Dragages Hong Kong, a leading construction company, is teaming up with two park companies from Hong Kong Science and Technology Parks Corporation (HKSTP) to road-test construction tech on live jobs.
The collaborations see the deployment of CHAIN’s digital site management stack on two railway projects and CSC ROBO’s drilling and anchoring robots on a highway tunnel.
Their consensus is to deliver construction’s ‘iron triangle’ of safer sites, higher productivity and better quality, then use Hong Kong’s dense, complex works as proof points for export.
Why these partnerships
Client demand is what prompted Dragages Hong Kong to look beyond the standard 4S, DWSS and BIM toolset, according to Etienne Fayette, Head of Digital, Innovation and Transformation.

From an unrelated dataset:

"above_valence_edge_by_site_in_hse06_ev": [2.92, 2.72, 2.88]}], "u_by_charge_in_hse06_ev": {"+3": {"mean": -1.7, "standard_deviation": 0.3, "sites": 2}, "+2": {"mean": 1.79, "standard_deviation": 0.05, "sites": 2}, "+1": {"mean": -0.21, "standard_deviation": 0.18, "sites": 3}, "0": {"mean": -0.23, "standard_deviation": 0.25, "sites": 3}, "−1": {"mean": 0.11, "standard_deviation": 0.38, "sites": 3}, "−2": {"mean": 0.12, "standard_deviation": 0.49, "sites": 3}, "−3": {"mean": 0.12, "standard_deviation": 0.34, "sites": 3}}, "states_in_hse06": [{"charge": "+4", "sites_where_it_is_the_lowest_of_the_charges_tried_somewhere_in_the_gap": 3, "sites_by_unpaired_electrons": {"0": 3}, "bonds_of_the_added_C": {"O": {"mean_number": 3.0, "mean_length_angstrom": 1.28}}, "formation_energy_in_r2scan_ev": {"mean": -6.28, "standard_deviation": 0.52, "sites": 3}}, {"charge": "+3", "sites_by_where_its_carriers_lie": {"on or beside the defect": 2, "some trapped elsewhere in the film": 1}, "sites_where_it_is_the_lowest_of_the_charges_tried_somewhere_in_the_gap": 0, "sites_by_unpaired_electrons": {"1": 3}, "sites_by_element_with_most_spin": {"C": 2, "La": 1}, "the_guests_spin_and_bonds_are_of": "the 2 of these sites with no carrier elsewhere", "spin_on_the_added_C_where_the_state_has_unpaired_electrons": {"mean": 0.52, "standard_deviation": 0.0, "sites": 2}, "bonds_of_the_added_C": {"O": {"mean_number": 3.0, "mean_length_angstrom": 1.36}, "La": {"mean_number": 0.5, "mean_length_angstrom": 2.69}}, "formation_energy_in_r2scan_ev": {"mean": -3.4, "standard_deviation": 0.29, "sites": 3}}, {"charge": "+2", "sites_by_where_its_carriers_lie": {"on or beside the defect": 3}, "sites_where_it_is_the_lowest_of_the_charges_tried_somewhere_in_the_gap": 3, "sites_by_unpaired_electrons": {"0": 3}, "bonds_of_the_added_C": {"O": {"mean_number": 2.0, "mean_length_angstrom": 1.3}, "La": {"mean_number": 0.7, "mean_length_angstrom": 2.91}}, "formation_energy_in_r2scan_ev": {"mean": -1.97, "standard_deviation": 0.1, "sites": 3}}, {"charge": "+1", "sites_by_where_its_carriers_lie": {"on or beside the defect": 3}, "sites_where_it_is_the_lowest_of_the_charges_tried_somewhere_in_the_gap": 0, "sites_by_unpaired_electrons": {"1": 3}, "sites_by_element_with_most_spin": {"C": 3}, "spin_on_the_added_C_where_the_state_has_unpaired_electrons": {"mean": 0.52, "standard_deviation": 0.01, "sites": 3}, "bonds_of_the_added_C": {"O": {"mean_number": 2.0, "mean_length_angstrom": 1.38}, "La": {"mean_number": 0.3, "mean_length_angstrom": 2.73}}, "formation_energy_in_r2scan_ev": {"mean": 0.93, "standard_deviation": 0.13, "sites": 3}}, {"charge": "0", "sites_by_where_its_carriers_lie": {"on or beside the defect": 3}, "sites_where_it_is_the_lowest_of_the_charges_tried_somewhere_in_the_gap": 0, "sites_by_unpaired_electrons": {"2": 2, "0": 1}, "sites_by_element_with_most_spin": {"C": 2}, "spin_on_the_added_C_where_the_state_has_unpaired_electrons": {"mean": 1.25, "standard_deviation": 0.02, "sites": 2}, "bonds_of_the_added_C": {"O": {"mean_number": 1.3, "mean_length_angstrom": 1.37}, "La": {"mean_number": 1.0, "mean_length_angstrom": 2.58}}, "formation_energy_in_r2scan_ev": {"mean": 3.65, "standard_deviation": 0.23, "sites": 3}}, {"charge": "−1", "sites_by_where_its_carriers_lie": {"on or beside the defect": 3}, "sites_where_it_is_the_lowest_of_the_charges_tried_somewhere_in_the_gap": 0, "sites_by_unpaired_electrons": {"1": 3}, "sites_by_element_with_most_spin": {"C": 3}, "spin_on_the_added_C_where_the_state_has_unpaired_electrons": {"mean": 0.64, "standard_deviation": 0.03, "sites": 3}, "bonds_of_the_added_C": {"La": {"mean_number": 2.3, "mean_length_angstrom": 2.56}, "O": {"mean_number": 1.0, "mean_length_angstrom": 1.38}}, "formation_energy_in_r2scan_ev": {"mean": 6.18, "standard_deviation": 0.23, "sites": 3}}, {"charge": "−2", "sites_by_where_its_carriers_lie": {"on or beside the defect": 3}, "sites_where_it_is_the_lowest_of_the_charges_tried_somewhere_in_the_gap": 1, "sites_by_unpaired_electrons": {"0": 3}, "bonds_of_the_added_C": {"La": {"mean_number": 3.0, "mean_length_angstrom": 2.5}, "O": {"mean_number": 1.0, "mean_length_angstrom": 1.48}}, "formation_energy_in_r2scan_ev": {"mean": 8.86, "standard_deviation": 0.14, "sites": 3}}, {"charge": "−3", "sites_by_where_its_carriers_lie": {"on or beside the defect": 3}, "sites_where_it_is_the_lowest_of_the_charges_tried_somewhere_in_the_gap": 2, "sites_by_unpaired_electrons": {"1": 3}, "sites_by_element_with_most_spin": {"C": 3}, "spin_on_the_added_C_where_the_state_has_unpaired_electrons": {"mean": 0.77, "standard_deviation": 0.01, "sites": 3}, "bonds_of_the_added_C": {"La": {"mean_number": 4.7, "mean_length_angstrom": 2.66}}, "formation_energy_in_r2scan_ev": {"mean": 11.61, "standard_deviation": 0.57, "sites": 3}}, {"charge": "−4", "sites_by_where_its_carriers_lie": {"on or beside the defect": 3}, "sites_where_it_is_the_lowest_of_the_charges_tried_somewhere_in_the_gap": 3, "sites_by_unpaired_electrons": {"0": 3}, "bonds_of_the_added_C": {"La": {"mean_number": 5.0, "mean_length_angstrom": 2.62}}, "formation_energy_in_r2scan_ev": {"mean": 14.56, "standard_deviation": 0.66, "sites": 3}}], "film": {"cells": 6, "atoms_in_a_cell": {"La": 42, "O": 63}, "atoms_of_all_its_cells_by_number_of_bonds_in_r2scan": {"La": {"5": 21, "6": 139, "7": 86, "8": 6}, "O": {"3": 15, "4": 277, "5": 82, "6": 4}}, "density_in_r2scan_rvv10_g_per_cm3": 6.2, "static_dielectric_constant_in_r2scan": 27.33, "electronic_dielectric_constant_in_r2scan": 4.31, "gap_in_hse06_ev": 4.76, "gap_in_r2scan_ev": 3.74, "cells_found_to_trap_one_hole_stably_with_nothing_added_in_hse06": "6 of 6", "level_of_that_hole_above_valence_edge_in_hse06_ev": {"mean": 0.87, "standard_deviation": 0.08, "sites": 6}, "cells_found_to_trap_one_electron_stably_with_nothing_added_in_hse06": "6 of 6", "level_of_that_electron_above_valence_edge_in_hse06_ev": {"mean": 4.09, "standard_deviation": 0.18, "sites": 6}}, "run_times": ["a batch of r²SCAN relaxations in our DFT code, 610 runs (105 to 106 atoms): 15 to 2,854 s each on 16 vCPUs (AMD EPYC, Intel Xeon).", "a batch of HSE06 relaxations in our DFT code, 93 runs (105 to 106 atoms): 55 to 791 s each on 16 vCPUs (AMD EPYC, Intel Xeon).", "a batch of HSE06 single points in our DFT code, 6 runs (106 atoms): 556 to 1,421 s each on 16 vCPUs (AMD EPYC)."]}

He said: “Hong Kong is a place where there is a strong appetite for digitalisation. As part of the construction industry, we have a responsibility to raise the bar and do something more.”

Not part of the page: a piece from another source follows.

-2.098 2.333", "H -0.858 1.029 -2.683", "H -1.391 0.930 -0.743", "H 0.701 -1.910 -0.544", "H -0.814 -0.487 -0.260", "H -1.123 2.485 -2.199", "H 0.113 -1.282 -1.847", "H 1.154 0.074 -3.489", "H -0.025 -0.663 -4.150"], "the products' complex": ["F 2.265 1.388 2.492", "Si 1.392 0.237 1.724", "Ge 2.414 -0.118 -0.407", "H -0.433 1.356 0.864", "O -1.126 -1.941 -1.041", "O -0.160 0.746 1.624", "O -2.161 -1.178 1.385", "O -1.110 0.443 -2.372", "O -0.895 2.250 -0.377", "H 1.405 -0.927 2.636", "H 2.090 1.043 -1.365", "H 3.944 -0.223 -0.250", "H 1.898 -1.431 -1.026", "H -0.191 -2.147 -0.886", "H -1.486 -0.495 1.598", "H -1.494 -1.738 -0.146", "H -2.094 -1.831 2.098", "H -1.946 0.505 -2.859", "H -1.140 -0.439 -1.918", "H -0.196 2.875 -0.626", "H -0.976 1.626 -1.148"], "intermediate 2": ["F 0.938 -0.627 4.357", "Si 0.376 -0.420 2.797", "Ge 1.912 -1.748 1.531", "H 0.487 1.047 2.647", "O -0.615 0.096 0.635", "O -0.974 -1.077 -0.119", "O -0.965 1.598 -3.004", "O 1.047 1.330 -1.075", "O -2.798 0.035 -1.719", "H -1.002 -0.935 2.923", "H 2.351 -1.046 0.231", "H 3.177 -2.025 2.375", "H 1.296 -3.111 1.154", "H 1.800 0.750 -1.279", "H -1.707 -0.729 -0.707", "H 1.444 2.146 -0.729", "H -0.212 1.571 -2.371", "H 0.035 0.562 0.037", "H -1.201 2.535 -3.075", "H -2.200 0.624 -2.246", "H -3.188 -0.577 -2.362"]}, "run_times": ["search by a learned potential (OrbMol-v2) plus a model of solvation, 2 runs (13 to 21 atoms): 121 to 1,042 s each on 16 vCPUs (AMD EPYC, Intel Xeon).", "convergence of saddles, with the descents to their ends, by B3LYP-D4 in C-PCM water, in PySCF, 5 runs (21 atoms): 402 to 1,058 s each on 8 vCPUs (AMD EPYC, Intel Xeon).", "relaxation of the lowest candidates by B3LYP-D4 in C-PCM water, in PySCF, 5 runs (21 atoms): 54 to 342 s each on 8 vCPUs (AMD EPYC).", "vibrations by B3LYP-D4 in C-PCM water, in PySCF, 6 runs (21 atoms): 334 to 461 s each on 16 vCPUs (AMD EPYC, Intel Xeon).", "def2-TZVPD single points in PySCF, in four functionals in SMD water, and in ωB97M-V also in C-PCM and a vacuum, 13 runs (3 to 21 atoms): 18 to 554 s each on 4 vCPUs (AMD EPYC, Intel Xeon).", "search by a learned potential (OrbMol-v2) plus a model of solvation, 4 runs (3 to 9 atoms): 10 to 191 s each on 4 vCPUs (AMD EPYC).", "relaxation of the lowest candidates by B3LYP-D4 in C-PCM water, in PySCF, 5 runs (3 to 13 atoms): 17 to 130 s each on 4 vCPUs (AMD EPYC).", "vibrations by B3LYP-D4 in C-PCM water, in PySCF, 5 runs (3 to 13 atoms): 7 to 184 s each on 4 vCPUs (AMD EPYC, Intel Xeon)."]}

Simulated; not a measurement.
{"material": "amorphous Sr₀.₆Nd₀.₄O₁.₂ on 4H-SiC", "family": "amorphous insulators on GaN and silicon carbide", "design": {"channel": "4H-SiC", "host": "Sr", "guest": "Nd", "share": 0.4, "nitrogen": 0}, "what": "one periodic stack of amorphous Sr₀.₆Nd₀.₄O₁.₂ and 4H-SiC(0001), with two interfaces", "formula": "Nd16Sr24C120H24O60Si120", "method": "Quenched from the melt with the learned potential PET-MAD, and partly relaxed in r²SCAN (our DFT code) with the channel's inner planes held. The barriers use this stack's line-up, HSE06 edges for the channel, and dielectric-dependent PBE0 edges for the vibrating glass. The channel is two mirrored halves, whose backs are capped with hydrogen and face each other across a gap.", "check_against_measurements": {"summary": "Barriers for holes were compared with 18 photoemission values from three groups, mostly of simple oxides on GaN. A change of insulator within one group's values was 0.63 eV off, against 1.03 eV for predicting no change, but among the metal oxides alone it was hardly better than predicting no change. Barriers for electrons failed the same check (1.6 eV off, no better than no change), and oxynitrides, the interface's own dipole and the other properties are unchecked.", "properties": {"barrier for holes": {"bar": "missed, with an error in a change of 0.63 eV, where 0.5 was allowed and predicting no change gives 1.03", "least_change_taken_as_resolved": "0.65 eV"}}, "failed": {"barrier for electrons": "an error in a change of 1.63 eV, against a bar of 0.50 and 1.60 for predicting no change"}}, "known_limit": "Against 12 measured cases on GaN and SiC, ten of this method's conduction edges were within about 0.8 eV, as often high as low. MgO's was about 3 eV too low, and that of an oxide of Al and Ti 1.5 eV too high. So a change in the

Fayette thanked HKSTP for bringing the parties together, calling HKSTP “instrumental” and a hub for solutions that help pilots kick off faster and move into deployment.
CHAIN Technology, on Antopia/DCSMS: a digital twin platform that fuses BIM, drones, IoT and AI for real-time site control.
What’s on site
DCSMS on rail. Dragages and CHAIN are standing up a Digital Construction Site Management System (DCSMS) across Tung Chung West Station and tunnels and Kwu Tung Station.

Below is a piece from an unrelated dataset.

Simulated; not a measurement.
{"material": "amorphous Si₈₇Y₈B₅ oxide", "family": "silicate glasses and oxynitrides", "design": {"base": "Si", "second": "Y", "second_percent": 8, "third": "B", "third_percent": 5, "fourth": null, "fourth_percent": 0, "nitrogen": 0}, "nominal_atomic_percent": {"B": 1.7, "O": 65.93, "Si": 29.64, "Y": 2.73}, "method": "One cell of this glass, which learned potentials quenched from the melt and DFT then relaxed. One cell's values scatter about the glass's. Springs kept the hot anions from pairing. So fast a quench leaves more disorder than a real glass has, and the composition may really crystallise or unmix. VASP then calculated the cells in r²SCAN+rVV10 at one k-point, without spin. A cell counts as relaxed if no force is over 0.15 eV/Å. A learned potential proposes how the ions follow a strain or a field, and directions in which it slides are pinned. That can leave one cell's modulus a fifth too high. The moduli are Voigt's averages, an upper bound. Neighbours are counted within 1.32 times the cation's usual distance to its three nearest anions, and their means are over the cations. The mean bond length averages each kind of bond's median. The formation energy is from the elements' crystals and molecules, whose runs had their own cutoff and k-meshes, with no correction. The electrons' responses are plain r²SCAN's. The spectrum is of independent electrons on a finer mesh, with the empty bands raised by HSE06's shift. Tauc's line is fitted where α is 30,000 to 200,000 per cm, and no gap is given where it ends well below the cells' lowest transitions. The index is at 633 nm, from ε∞ in a finite field, with that spectrum's dispersion.", "check_against_measurements": {"summary": "Against measurements on dense films and bulk glasses of oxides and oxynitrides, this method's mean error, and its root-mean-square error in a change, were: density 1% low and 5% (45 cases); Young's modulus 18% low and 21% (29 cases); index 1% high and 3% (34 cases); dielectric constant κ 3% low and 37% (76 cases); Tauc gap 13% low and 23% (31 cases, and 1 with no value). Over amorphous materials of all sorts, they were 1% high and 2% for 50 bond lengths, and 1% high and 13% for 53 coordination numbers. No formation energy or thermal conductivity was compared.", "properties": {"density": {"bar": "met", "least_change_taken_as_resolved": "12%"}, "Young's modulus": {"bar": "missed, with an error in a change of 21% (23% among films), against a bar of 11% and 64% for predicting no change", "least_change_taken_as_resolved": "26%"}, "refractive index": {"bar": "missed, with an error in a change of 4.1% among films, against a bar of 3.5% and 19% for predicting no change", "least_change_taken_as_resolved": "7%"}, "dielectric constant κ": {"bar": "missed, with an error in a change of 37% (45% among films), against a bar of 15% and 90% for predicting no change", "least_change_taken_as_resolved": "57%"}, "Tauc gap": {"bar": "missed, with an error in a change of 23%, against a bar of 9% and 39% for predicting no change", "least_change_taken_as_resolved": "26%"}, "mean bond length": {"bar": "missed, with an error in a change of 2.7% among films, against a bar of 2% and 22% for predicting no change", "least_change_taken_as_resolved": "4%"}, "mean coordination number": {"bar": "missed, with an error in a change of 13% (15% among films), against a bar of 10% and 69% for predicting no change", "least_change_taken_as_resolved": "17%"}}}, "atoms_in_the_cell": {"B": 2, "O": 66, "Si": 30, "Y": 2}, "density_g_per_cm3": 2.382, "youngs_modulus_gpa": 53.804, "mean_coordination": 3.941, "mean_bond_length_angstrom": 1.639, "formation_energy_ev_per_atom": -2.969, "static_dielectric_constant": 4.294, "refractive_index": 1.494, "tauc_gap_ev": 6.853, "bulk_modulus_gpa": 28.344, "shear_modulus_gpa": 22.729, "electronic_dielectric_constant": 2.208, "hse06_gap_between_levels_at_gamma_ev": 6.509, "failures": [], "structure_from_the_learned_potential": {"cubic_cell_side_angstrom": 11.445, "positions_angstrom": {"B": [[1.42, 2.904, 9.686], [11.003, 10.18, 2.658]], "O": [[8.836, 1.355, 2.691], [2.252, 5.645, 11.078], [5.153, 0.503, 1.796], [7.875, 3.394, 4.04], [6.038, 7.866, 10.577], [1.563, 7.359, 5.901], [6.73, 5.473, 0.048], [0.945, 1.701, 9.307], [5.758, 7.691, 3.974], [10.512, 9.405, 3.64], [1.042, 3.238, 2.963], [0.828, 7.391, 3.41], [5.322, 0.013, 7.086], [5.539, 2.157, 8.705], [0.589, 3.947, 0.607], [0.734, 2.804, 6.093], [3.361, 8.21, 3.164], [5.581, 4.041, 4.924], [0.887, 10.498, 2.702], [9.276, 9.503, 5.838], [7.055, 5.626, 3.175], [5.45, 9.069, 8.412], [9.773, 3.753, 5.884], [11.178, 6.631, 0.155], [8.62, 7.223, 11.012], [1.904, 9.909, 5.203], [7.72, 10.473, 7.897], [3.287, 3.331, 4.134], [9.957, 3.38, 8.449], [3.107, 3.726, 1.429], [8.513, 0.622, 0.234], [10.259, 5.893, 9.318], [9.966, 3.733, 2.428], [2.46, 8.942, 7.742], [0.801, 4.075, 9.398], [10.17, 10.647, 1.697], [7.44, 5.632, 5.732], [3.995, 8.478, 5.692], [8.324, 7.968, 3.783], [9.215, 4.714, 11.349], [1.343, 7.934, 9.979], [4.204, 2.35, 6.434], [2.95, 0.317, 3.545], [7.756, 2.641, 7.494], [1.596, 10.57, 9.509], [10.936, 1.656, 1.214], [3.651, 9.018, 10.197], [6.406, 4.802, 8.389], [2.594, 5.636, 2.952], [2.532, 3.018, 10.481], [0.076, 5.146, 7.204], [8.395, 7.801, 7.779], [7.559, 3.231, 1.353], [1.028, 0.324, 7.181], [1.955, 7.65, 1.124], [10.412, 7.274, 5.194], [4.985, 10.22, 3.849], [7.242, 3.123, 10.264], [0.442, 5.166, 4.747], [10.069, 1.34, 6.663], [0.487, 0.602, 4.712], [5.806, 10.597, 10.554], [6.688, 9.073, 6.268], [5.191, 1.453, 4.207], [3.291, 0.854, 8.449], [6.939, 7.668, 1.576]], "Si": [[7.074, 7.075, 0.084], [5.256, 9.206, 10.047], [9.61, 0.682, 1.381], [8.555, 2.949, 2.668], [2.161, 4.123, 0.172], [7.694, 4.169, 0.021], [2.439, 8.7, 6.146], [6.75, 3.277, 8.652], [9.322, 2.734, 7.094], [4.588, 1.361, 7.646], [11.341, 3.113, 1.81], [9.597, 8.525, 4.582], [4.577, 0.257, 3.263], [7.017, 4.689, 4.524], [2.228, 7.196, 2.642], [6.166, 10.147, 7.422], [2.276, 9.1, 9.349], [1.73, 0.468, 8.625], [4.588, 2.774, 4.905], [11.347, 4.192, 5.905], [0.189, 1.256, 6.157], [9.828, 6.152, 10.851], [2.493, 4.0, 2.924], [10.96, 4.636, 8.618], [1.301, 6.957, 11.272], [0.459, 6.792, 4.857], [4.539, 8.705, 4.158], [7.047, 7.244, 3.131], [8.242, 9.179, 7.008], [1.599, 11.04, 4.057]], "Y": [[6.425, 0.9, 0.126], [6.658, 6.68, 7.338]]}}, "structure_relaxed_by_dft": {"cubic_cell_side_angstrom": 11.351, "positions_angstrom": {"B": [[1.375, 2.917, 9.568], [10.943, 10.071, 2.599]], "O": [[8.779, 1.25, 2.615], [2.264, 5.615, 10.976], [5.167, 0.509, 1.775], [7.795, 3.263, 4.013], [5.935, 7.813, 10.535], [1.608, 7.266, 5.845], [6.642, 5.428, 0.085], [0.859, 1.727, 9.194], [5.73, 7.545, 4.039], [10.426, 9.418, 3.658], [1.066, 3.168, 2.93], [0.832, 7.374, 3.369], [5.245, 0.015, 7.023], [5.461, 2.118, 8.682], [0.606, 3.906, 0.588], [0.725, 2.773, 6.047], [3.379, 8.164, 3.157], [5.567, 4.041, 4.938], [0.929, 10.371, 2.631], [9.256, 9.453, 5.89], [7.099, 5.555, 3.162], [5.351, 8.967, 8.328], [9.677, 3.708, 5.782], [11.088, 6.564, 0.207], [8.528, 7.193, 10.975], [1.891, 9.825, 5.145], [7.633, 10.384, 7.918], [3.286, 3.335, 4.114], [9.82, 3.401, 8.352], [3.127, 3.683, 1.399], [8.487, 0.596, 0.12], [10.149, 5.908, 9.242], [9.89, 3.645, 2.412], [2.4, 8.917, 7.691], [0.773, 4.101, 9.296], [10.123, 10.476, 1.593], [7.5, 5.547, 5.707], [3.997, 8.434, 5.696], [8.268, 7.952, 3.802], [9.139, 4.68, 11.268], [1.268, 7.85, 9.872], [4.14, 2.353, 6.413], [2.975, 0.311, 3.512], [7.638, 2.608, 7.399], [1.476, 10.496, 9.481], [10.888, 1.594, 1.166], [3.561, 8.961, 10.135], [6.281, 4.768, 8.294], [2.585, 5.606, 2.898], [2.516, 3.001, 10.336], [0.042, 5.144, 7.098], [8.265, 7.703, 7.758], [7.485, 3.159, 1.335], [0.985, 0.284, 7.106], [1.971, 7.639, 1.094], [10.353, 7.237, 5.177], [5.032, 10.13, 3.833], [7.188, 3.113, 10.16], [0.452, 5.116, 4.654], [9.952, 1.31, 6.586], [0.48, 0.601, 4.62], [5.729, 10.535, 10.411], [6.657, 9.035, 6.211], [5.191, 1.457, 4.201], [3.21, 0.822, 8.405], [6.842, 7.628, 1.617]], "Si": [[6.981, 7.034, 0.124], [5.162, 9.129, 9.96], [9.564, 0.61, 1.288], [8.486, 2.842, 2.637], [2.178, 4.088, 0.146], [7.62, 4.134, 0.03], [2.428, 8.64, 6.108], [6.655, 3.252, 8.57], [9.207, 2.71, 7.006], [4.505, 1.342, 7.614], [11.27, 3.049, 1.779], [9.544, 8.507, 4.599], [4.603, 0.258, 3.246], [7.031, 4.612, 4.51], [2.238, 7.174, 2.609], [6.095, 10.066, 7.381], [2.186, 9.046, 9.292], [1.64, 0.464, 8.567], [4.573, 2.772, 4.898], [11.247, 4.157, 5.819], [0.166, 1.226, 6.078], [9.736, 6.129, 10.786], [2.496, 3.97, 2.889], [10.833, 4.653, 8.521], [1.29, 6.906, 11.184], [0.478, 6.739, 4.808], [4.556, 8.629, 4.165], [7.024, 7.173, 3.157], [8.181, 9.106, 7.019], [1.609, 10.946, 3.989]], "Y": [[6.398, 0.902, 0.071], [6.538, 6.612, 7.206]]}}, "run_times": ["melt and quench on the learned potential PET-MAD-S 1.6 (with VASP's single points, to correct its pressure), 6 runs (100 to 102 atoms): 3,310 to 10,684 s each on 4 vCPUs (AMD EPYC, Intel Xeon).", "r²SCAN+rVV10 relaxation in VASP, 6 runs (100 to 102 atoms): 381 to 1,146 s each on 16 vCPUs (AMD EPYC, Intel Xeon).", "r²SCAN response to a field in VASP, 4 runs (100 to 102 atoms): 1,002 to 2,044 s each on 16 vCPUs (AMD EPYC, Intel Xeon).", "r²SCAN+rVV10 force constants in VASP, 4 runs (100 to 102 atoms): 573 to 819 s each on 16 vCPUs (AMD EPYC).", "r²SCAN+rVV10 elastic constants in VASP, with no result: 1,396 s on 16 vCPUs (AMD EPYC).", "HSE06 levels in VASP, 4 runs (100 to 102 atoms): 144 to 745 s each on 16 vCPUs (AMD EPYC).", "r²SCAN optical spectrum in VASP, 4 runs (100 to 102 atoms): 519 to 783 s each on 16 vCPUs (AMD EPYC, Intel Xeon).", "r²SCAN+rVV10 elastic constants in VASP, 5 runs (100 to 102 atoms): 810 to 1,626 s each on 16 vCPUs (AMD EPYC, Intel Xeon).", "r²SCAN response to a field in VASP (again, by damped steps, as the Born charges had missed their sum rule) (100 atoms): 2,376 s on 16 vCPUs (AMD EPYC)."]}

The platform pulls together safety, progress, environmental and workforce data into a single operational view.
CHAIN CEO Jackie Wong said the digital twin “links different IoT devices and cameras, and we use AI to provide insights,” from cross-checking access logs and headcount against milestones to flagging resourcing gaps early.
Monthly drone photogrammetry refreshes a photorealistic 3D model so design, as-built and programme line up in one place.
Robots in the tunnel. On Route 6 (T2), CSC ROBO’s Drillcorpio automates high-volume drilling and wedge-anchor installation for MiMEP modules in service galleries.
“It takes just two weeks on average to train a worker to operate the machine,” said founder and CEO Michael Ren.
In one phase, a single operator and one robot completed about 18,000 holes and anchors in roughly four months. Ren added that is a workload that usually takes six to eight months by hand.
CSC ROBO’s automated drilling system, designed to move crews off repetitive high-risk tasks and lift accuracy and throughput.
Ren said the system runs three to five times faster than manual teams, holds ±3 mm accuracy and uses integrated dust collection to clean up air in confined spaces.
“These robots let the same crews produce more. The goal is not to replace them.” Ren emphasized that robots enhance productivity and safety for workers, with drilling automation set to expand to Kwu Tung Station site.
Safety first, then productivity and quality
All three interviewees agreed that safety comes first.
Robotics pulls people back from repetitive, at-height and confined-space tasks. The digital twin helps supervisors spot issues sooner and head off non-compliances.
Fayette said safety measures are already paying off. “If there is a dispute, bring up the data. That’s the beauty of cold, objective information.”
He added that the growing evidence base builds trust among clients, contractors and subcontractors.
Wong added that the “single pane of glass” matters just as much as any specific sensor. The point is to line up data, surface the right alert and make it easy for site teams to act.
How they worked together
Dragages did not simply buy tools off the shelf. The teams co-designed workflows around Hong Kong constraints, from regulatory requirements to trade interfaces.
Wong said Dragages set out a clear digital roadmap, which let CHAIN ship core capabilities early and build them out in sprints as works progressed.
Ren said the standardised drilling patterns and predictable geometry keep the robot busy, spread training and integration costs over thousands of cycles, and turn a cool demo into day-to-day production.
The road ahead
Both start-ups see Hong Kong as a living lab that travels well. Digitalised practices such as monthly 3D models, continuous IoT telemetry and robotic workflows create playbooks that can carry over to other markets.
Down the road, Dragages wants to keep sites even safer, cut disputes and codify reusable playbooks for digitalised delivery on complex civils. “Technology that helps us anticipate, communicate and document will help in the long run,” said Fayette.